The Ministers – Greg Hunt, Alan Tudge and Michael Sukkar – refused to apologise for comments they made to The Australian newspaper criticising the state’s judiciary over terror sentencing while appeals were pending resolution. The comments could well be contemptuous, in my opinion (which is admittedly of little interest to most people).
During the hearing, they did gradually withdraw their more controversial criticisms and expressed some regret. This was dragged out of the Solicitor General who appeared for them by the Court of Appeal Judges. The way they instructed their counsel was fairly amateurish but, they obviously were watching and realised the predicament they were in.
Now some of you, like me, are very keen observers of Court processes and what underlies them. These comments are written in curiosity about how this is playing out and I certainly am not trying to have a crack at Stephen Donahue QC. He is, by all accounts, a very good lawyer. He regularly acts for the Government and never, that I am aware of, acts as a defence lawyer. I do not know him personally, but have seen him make good submissions, unfortunately, in cases against our clients.
As Solicitor General, as I understand it, he can be asked to appear for people by the Federal Attorney General, Mr Brandis. I assume he would have been told to appear on behalf of all three politicians. Going to the Court of Appeal, in this case without an apology in your back pocket and with no clients is not an ideal brief.
However, the first thing that struck me in viewing the hearing is the most elemental issue for defence lawyers.
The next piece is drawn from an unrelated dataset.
Neural-network predictions (not simulated directly)

We ran ML-r²SCAN with HSE06 band edges on a silicon self-interstitial in monoclinic CdSi3O7 (P2_1/m) (growth conditions most conducive to defect formation) (remark: further charges may be stable) and found that its formation energy with Fermi level in mid gap is 4.55 eV. When bromine on the sulfur site in monoclinic niobium trisulphide (P2_1/c) (growth conditions most conducive to defect formation) is calculated with ML-r²SCAN+rVV10 with HSE06 band edges (remark: further charges may be stable), the formation energy with Fermi level in mid gap is 1.61 eV. When antimony on the phosphorus site in orthorhombic iron diphosphide (Pnnm) (growth conditions most conducive to defect formation) is calculated with ML-r²SCAN with HSE06 band edges (remark: further charges may be stable), the formation energy with Fermi level in mid gap is 1.42 eV. We ran ML-r²SCAN with HSE06 band edges on magnesium on the gallium site in rhombohedral YGa3La4O12 (R32) (growth conditions most conducive to defect formation) (remark: further charges may be stable) and found that its formation energy with Fermi level in mid gap is -0.64 eV. When thulium on the tin site in monoclinic SnBeAsP (Cc) is calculated with an ML model of the study of a defect (r²SCAN, against HSE06's band edges) (remark: further charges may be stable), the defect's formation energy in mid-gap, under the growth that favours it is 2.04 eV. We ran an ML model of the study of a defect (r²SCAN+rVV10, against HSE06's band edges) on a hydrogen interstitial defect in orthorhombic SnHfSe3 (Pnma) (remark: further charges may be stable) and found that its defect's formation energy in mid-gap, under the growth that favours it is 1.48 eV. When chlorine on the tellurium site in monoclinic ordered AgAlTe1.5S0.5 (C2) (growth conditions most conducive to defect formation) is calculated with ML-r²SCAN+rVV10 with HSE06 band edges (remark: further charges may be stable), the formation energy with Fermi level in mid gap is 1.33 eV. When zirconium on the yttrium site in monoclinic diyttrium triselenide (C2/m) (growth conditions most conducive to defect formation) is calculated with ML-r²SCAN with HSE06 band edges (remark: further charges may be stable), the formation energy with Fermi level in mid gap is -0.33 eV. We ran ML-r²SCAN with HSE06 band edges on francium on the barium site in orthorhombic dibarium silicate (Pnma) (growth conditions most conducive to defect formation) (remark: further charges may be stable) and found that its formation energy with Fermi level in mid gap is -0.70 eV. When chlorine on the tellurium site in tetragonal ordered Mg0.4Cd0.2Zn0.4Te (I-4m2) (growth conditions most conducive to defect formation) is calculated with ML-r²SCAN+rVV10 with HSE06 band edges (remark: further charges may be stable), the formation energy with Fermi level in mid gap is 0.83 eV. We ran ML-r²SCAN+rVV10 with HSE06 band edges on arsenic on the antimony site in rhombohedral Sb2TeSe2 (R3m) (growth conditions most conducive to defect formation) (remark: further charges may be stable) and found that its formation energy with Fermi level in mid gap is 0.07 eV. When a nitrogen interstitial defect in tetragonal CZGeS (I-4) (growth conditions most conducive to defect formation) is calculated with ML-r²SCAN with HSE06 band edges (remark: further charges may be stable), the formation energy with Fermi level in mid gap is 3.76 eV. When fluorine on the selenium site in monoclinic InZnAgSe3 (Cm) (growth conditions most conducive to defect formation) is calculated with ML-r²SCAN+rVV10 with HSE06 band edges (remark: further charges may be stable), the formation energy with Fermi level in mid gap is 1.22 eV. We ran ML-r²SCAN with HSE06 band edges on Fe on Mg's site in MgWO4 (P2/c) (in the growth that favours it most) (remark: further charges may be stable) and found that its formation energy with Fermi level in mid gap is -0.53 eV. We ran ML-r²SCAN+rVV10 with HSE06 band edges on tellurium on the selenium site in orthorhombic germanium(IV) selenide (Ibam) (growth conditions most conducive to defect formation) (remark: further charges may be stable) and found that its formation energy with Fermi level in mid gap is 0.24 eV. We ran an ML model of the study of a defect (r²SCAN, against HSE06's band edges) on a hydrogen interstitial defect in tetragonal Cu2AgAsS4 (I-42m) (remark: further charges may be stable) and found that its defect's formation energy in mid-gap, under the growth that favours it is 1.48 eV.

Do you have a conflict? The appearance of conflict became more palpable when suddenly there was the very strange occurrence of him getting running instructions from his clients. As soon as he got instructions from one client to withdraw some of their silly allegations, was he not then in a position that he had a conflict? I think he was; we would never have appeared for three potential defendants in this situation.
I have acted for a number of politicians, both federal and state, from both parties and minor parties as well over the last 20 years. I do not say that because I am trying to interview for the job of defending these people. I do so because it gives me a perspective of how politicians interact with the Courts.
My impression is that politicians can often get swept up with the importance of their own jobs and forget that the Courts play an incredibly important role in our system of government. They also forget that the Courts play by different rules to the incredibly partisan and tribal rules of party politics.
If I had been acting for these ministers I would have sat them down at the very start of our conference and challenged them on their inappropriate behaviour. The position that they have maintained is foolish. They should have appeared in Court personally and apologised to the Court. It was both the right and, also, clearly the pragmatic thing to do.
The Court had been placed in an invidious position. They do not want to have to decide whether ministers of the Crown are going to be charged with contempt.
Personally, even today I would be getting my clients in a room and mapping out how badly this could go for them and for their party. I would be very sternly saying, “lads it is time to go to the Court and apologise. Just hoping for the best is not a strategy. Help the Court to decide this in your favour.”
Hopefully they have the sense to get back into Court as soon as possible and defuse this situation.